Yes! Merry Christmas! Tonight is Twelfth Night!
Tomorrow is Epiphany Sunday, January 6th.
When Does Christmas End?
The Christmas Season, traditionally, has at least a couple different ending dates. One thing is clear, Christmas is NOT over on December 26th! It was actually considered "bad luck" to take down ones Christmas decorations before the season actually ended. So when DOES the Christmas Season end?
January 5th - Twelfth Night
January 6th is Epiphany, which comes from the Greek "to reveal." It is the day celebrated as when the Three Wise Men (or Three Kings) arrived to see the newborn King, Jesus Christ. This is the more recent ending of the Christmas Season as January 6th begins the Season of Epiphany. Epiphany lasts until "Fat Tuesday" for the following day is Ash Wednesday, and Lent officially begins.
February 2nd - Candlemas
It is at Candlemas (The Feast of the Presentation of Christ at the Temple) in the lectionary where the Nativity is mentioned for the last time in the liturgical year. This is the last day of Christmastide.
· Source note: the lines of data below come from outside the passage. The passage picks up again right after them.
compound; space group; system; method; remark; formation energy E_f [eV]
SrPtGe; P213; neutral Sr vacancy, Sr-rich; r2SCAN; -; 3.36
Ag3NSeO3; R3c; neutral N vacancy, N-rich; r2SCAN; -; -0.97
trigonal ordered Ge0.75Si0.25O2; P3221; neutral silicon vacancy, Si-rich growth conditions; r2SCAN; -; 13.71
tetragonal perovskite SrCrO3; -; neutral oxygen vacancy, O-rich growth conditions, 1c site at fractional coordinates (0.5, 0.5, 0); r2SCAN+U; Another defect let the crystal relax to a form that is 9 meV per atom lower, so the crystal may be unstable, though in a metal so small a gain may come from the sampling of k-points; 1.41
kawazulite (Bi2Te2Se); -; neutral bismuth vacancy, Bi-rich growth conditions; r2SCAN+rVV10; ends as Te on Bi's site beside a vacancy of Te; 2.37
Y2(CN2)3; C2/m; neutral C vacancy, site 4i at 0.33 0 0.91, C-rich; r2SCAN; -; 3.34
tetragonal GdOBr; P4/nmm; neutral oxygen vacancy, O-rich growth conditions; r2SCAN+rVV10; -; 6.78
Ba2Ta15O32; R-3; neutral Ba vacancy, Ba-rich; r2SCAN; -; 3.56
hexagonal Li2O2; P63/mmc; neutral oxygen vacancy, O-rich growth conditions; r2SCAN; -; 0.83
Ta2N; P-31m; neutral Ta vacancy, Ta-rich; r2SCAN; -; 2.59
hexagonal LaNiP; P63/mmc; neutral nickel vacancy, Ni-rich growth conditions; r2SCAN; -; 0.68
luberoite (Pt5Se4); -; neutral selenium vacancy, lattice site 4e, (x, y, z) = (0.49, 0.54, 0.36), at the Se-rich chemical potential; r2SCAN; -; 2.49
BiNi2BP2O10; P21/m; neutral Ni vacancy, Ni-rich; r2SCAN+U; -; 5.62
3R-TaSe2; R3m; neutral tantalum vacancy, Ta-rich growth conditions; r2SCAN+rVV10; -; 4.92
monoclinic Ba2Bi2O5; P21/c; neutral bismuth vacancy, Bi-rich growth conditions; r2SCAN; -; 4.63
Y3Sc2Al3O12 garnet; -; neutral oxygen vacancy, O-rich growth conditions; r2SCAN; -; 6.83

Our priest, last Sunday, made a distinction between Christmas Season, which ends with Twelfth Night, and Christmastide, which ends with Candlemas.
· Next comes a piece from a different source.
Simulation summary

| Formula | Theory | Length of the Ge-O bond to the dissociating ligand before dissociation [angstrom] | Total Wiberg-Mayer bond order to the dissociating ligand | Relaxed force constant of the breaking bond [N/m] | Σq_Bader over the atoms of the leaving ligand, reactant state [e] | D_e (frozen fragment geometries) [kJ mol⁻¹] |
|---|---|---|---|---|---|---|
| gas-phase reaction GeCl3(OSiMe3) → GeCl3 + OSiMe3 | PBE0-D3(BJ) | 1.716 | 0.84 | 467 | -0.58 | 423 |
| gas-phase reaction GeCl2(OH2) → GeCl2 + H2O | PBE0-D3(BJ) | 2.232 | 0.33 | 44 | 0.06 | 67 |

Poet, Robert Herrick (1591-1674) wrote the following poem commemorating the day to take down the Christmas decorations entitled Candlemas Eve:
Candlemas Eve
Down with the rosemary and bays,
Down with the misletoe;
Instead of holly, now up-raise
The greener box, for show.
The holly hitherto did sway;
Let box now domineer,
Until the dancing Easter-day,
Or Easter’s eve appear.
Then youthful box, which now hath grace
Your houses to renew,
Grown old, surrender must his place
Unto the crispèd yew.
When yew is out, then birch comes in,
And many flowers beside,
Both of a fresh and fragrant kin,
To honour Whitsuntide.
Green rushes then, and sweetest bents,
Green rushes then, and sweetest bents,
With cooler oaken boughs,
Come in for comely ornaments,
To re-adorn the house.
Thus times do shift;
Each thing his turn does hold;
New things succeed,
As former things grow old.
(Source: https://www.bartleby.com/337/368.html)
The poem takes us from Christmastide, taking down our Christmas decorations, to Easter and then Pentecost (Whitsunday) and into summertime - and back to when "cooler oaken boughs..." and it is time again to re-adorn the house for the next Christ Mass celebration.